The case resulted in a series of groundbreaking opinions on e-discovery issues such as preserving e-mail, cost-shifting and restoring back up tapes. Those opinions are referred to as Zubulake I and III (cost-shifting), Zubulake IV (data preservation) and Zubulake V (role of counsel in litigation). Summaries of the opinions are available here.
The latest result is Laura Zubulake’s book, Zubulake’s e-Discovery: The Untold Story of My Quest for Justice, in which she explores her e-discovery experiences. Those experiences arose after she decided to search for electronic evidence that she was led to believe didn’t exist.
3 Simple Words with Big Consequencees
One key piece of evidence was a reply to an e-mail message inquiring whether the recipient had received a previous e-mail. The reply stated: “Received. Thanks, Mike.”
That simple message illustrated UBS was aware of Ms. Zubulake’s sexual discrimination complaint to the U.S. Equal Employment Opportunity Commission (EEOC) when the decision was made to terminate her.
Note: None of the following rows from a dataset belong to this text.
First-principles data

Ag<sub>2</sub>In(001) (Cmcm, #63), 4.8 Å thick by DFT (r2SCAN) => work function φ 4.33 eV
Ca<sub>2</sub>Sr<sub>5</sub>(110) (C2/m, #12), 10.6 Å thick by DFT (r2SCAN) => work function φ 2.62 eV
CuGa<sub>4</sub>Ni<sub>2</sub>Y(11-20) (R-3m, #166), 4.1 Å thick by hybrid DFT (HSE06) => work function φ 4.39 eV
Ti<sub>3</sub>Al (trititanium aluminide) (Pmmn, #59), (100) surface, 9.2 Å thick by DFT (LDA) => work function φ 4.56 eV
Au<sub>2</sub>SiTe<sub>4</sub>(101) (I-42m, #121), 5.2 Å thick by r²SCAN+SOC => work function φ 5.33 eV
Fe<sub>4</sub>NiPt<sub>3</sub>(110) (P4/mmm, #123), 7.5 Å thick by SOGGA => work function φ 4.94 eV
NbTa<sub>6</sub>(100) (C2/m, #12), 15.4 Å thick by hybrid DFT (HSE06) => work function φ 4.12 eV
GeLa<sub>6</sub>Te<sub>5</sub>(010) (C2/m, #12), 13.5 Å thick by r²SCAN+rVV10 => work function φ 2.85 eV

You can read more about this critical message in Judge Scheindlin’s order here (see pages 16-20).
From the records and information management perspective, that simple message illustrates that any recorded information – no matter how trivial or inocuous it may appear – can have far-reaching consequences.
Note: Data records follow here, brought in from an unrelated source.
r2SCAN, harmonic gives Heusler Pd2TiAl (space group Fm-3m) a frequency of the lowest-lying optic mode at the Brillouin-zone centre (r²SCAN, imaginary taken as negative) of 71 cm⁻¹, a max. phonon frequency at q = 0 (r2SCAN, without NAC) of 272 cm⁻¹, a r2SCAN frequency of the softest cell-doubling mode (imaginary shown as negative) of 43 cm⁻¹, a r2SCAN most negative phonon frequency (0 if no imaginary modes) of -29 cm⁻¹ and a r²SCAN maximum phonon frequency ω_max of 309 cm⁻¹.

r2SCAN, harmonic predicts that KAgV2F12 (space group R-3) has a frequency of the lowest-lying optic mode at the Brillouin-zone centre (r²SCAN, imaginary taken as negative) of 21 cm⁻¹, a max. phonon frequency at q = 0 (r2SCAN, without NAC) of 670 cm⁻¹, a r2SCAN frequency of the softest cell-doubling mode (imaginary shown as negative) of -22 cm⁻¹, a r2SCAN most negative phonon frequency (0 if no imaginary modes) of -22 cm⁻¹ and a r²SCAN maximum phonon frequency ω_max of 750 cm⁻¹.

r2SCAN, harmonic predicts that Sr2Sc7Hf2In3C3O2 (space group P4mm) has a frequency of the lowest-lying optic mode at the Brillouin-zone centre (r²SCAN, imaginary taken as negative) of 49 cm⁻¹, a max. phonon frequency at q = 0 (r2SCAN, without NAC) of 597 cm⁻¹, a r2SCAN frequency of the softest cell-doubling mode (imaginary shown as negative) of 19 cm⁻¹, a r2SCAN most negative phonon frequency (0 if no imaginary modes) of 0 cm⁻¹, a r²SCAN maximum phonon frequency ω_max of 668 cm⁻¹ and a mean phonon wavenumber at the r²SCAN level of 238 cm⁻¹.

r2SCAN+rVV10, harmonic predicts that SnP3 (space group R-3m) (element: Sn) has a frequency of the lowest-lying optic mode at the Brillouin-zone centre (r²SCAN, imaginary taken as negative) of 75 cm⁻¹, a max. phonon frequency at q = 0 (r2SCAN, without NAC) of 406 cm⁻¹, a r2SCAN frequency of the softest cell-doubling mode (imaginary shown as negative) of 47 cm⁻¹, a r2SCAN most negative phonon frequency (0 if no imaginary modes) of 0 cm⁻¹, a r²SCAN maximum phonon frequency ω_max of 415 cm⁻¹ and a mean phonon wavenumber at the r²SCAN level of 231 cm⁻¹.

r2SCAN, harmonic predicts that CuGa15As15I (space group Cm) has a frequency of the lowest-lying optic mode at the Brillouin-zone centre (r²SCAN, imaginary taken as negative) of 58 cm⁻¹, a max. phonon frequency at q = 0 (r2SCAN, without NAC) of 282 cm⁻¹, a r2SCAN frequency of the softest cell-doubling mode (imaginary shown as negative) of 38 cm⁻¹, a r2SCAN most negative phonon frequency (0 if no imaginary modes) of 0 cm⁻¹, a r²SCAN maximum phonon frequency ω_max of 293 cm⁻¹ and a mean phonon wavenumber at the r²SCAN level of 174 cm⁻¹.

r2SCAN, harmonic predicts that Zr4N5Te (space group P-3m1) has a frequency of the lowest-lying optic mode at the Brillouin-zone centre (r²SCAN, imaginary taken as negative) of 57 cm⁻¹, a max. phonon frequency at q = 0 (r2SCAN, without NAC) of 689 cm⁻¹, a r2SCAN frequency of the softest cell-doubling mode (imaginary shown as negative) of 31 cm⁻¹ and a r²SCAN maximum phonon frequency ω_max of 773 cm⁻¹.

r2SCAN, harmonic predicts that Ti14W4B4C17 (space group R-3m) has a frequency of the lowest-lying optic mode at the Brillouin-zone centre (r²SCAN, imaginary taken as negative) of 11 cm⁻¹, a max. phonon frequency at q = 0 (r2SCAN, without NAC) of 845 cm⁻¹, a r2SCAN frequency of the softest cell-doubling mode (imaginary shown as negative) of -11 cm⁻¹ and a r²SCAN maximum phonon frequency ω_max of 860 cm⁻¹.

r2SCAN, harmonic gives orthorhombic BeSiN2 (space group Pna21) a frequency of the lowest-lying optic mode at the Brillouin-zone centre (r²SCAN, imaginary taken as negative) of 304 cm⁻¹, a max. phonon frequency at q = 0 (r2SCAN, without NAC) of 953 cm⁻¹, a r2SCAN frequency of the softest cell-doubling mode (imaginary shown as negative) of 204 cm⁻¹, a r2SCAN most negative phonon frequency (0 if no imaginary modes) of 0 cm⁻¹, a r²SCAN maximum phonon frequency ω_max of 1105 cm⁻¹ and a mean phonon wavenumber at the r²SCAN level of 632 cm⁻¹.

It also illustrates, as discussed by Cary J. Calderone, Esq. in a recent post in his Data Rules and E-discovery Law blog, that the preference of records and information management professionals to limit the designation of a record to as few pre-defined items as possible can prove unworkable because of the arbitrary distinction between ‘records’ and ‘non-records’.
In the same situation, how would your organization respond to the following thought-provoking questions Mr. Calderone asks in his blog post?
- Is there an entry in any Records Retention and Deletion schedule where that three word e-mail would be classified and retained as a Record?
- Would it get automatically classified?
- Would it be left up to an employee to retain it?
Definitely food for thought for all records and information management professionals.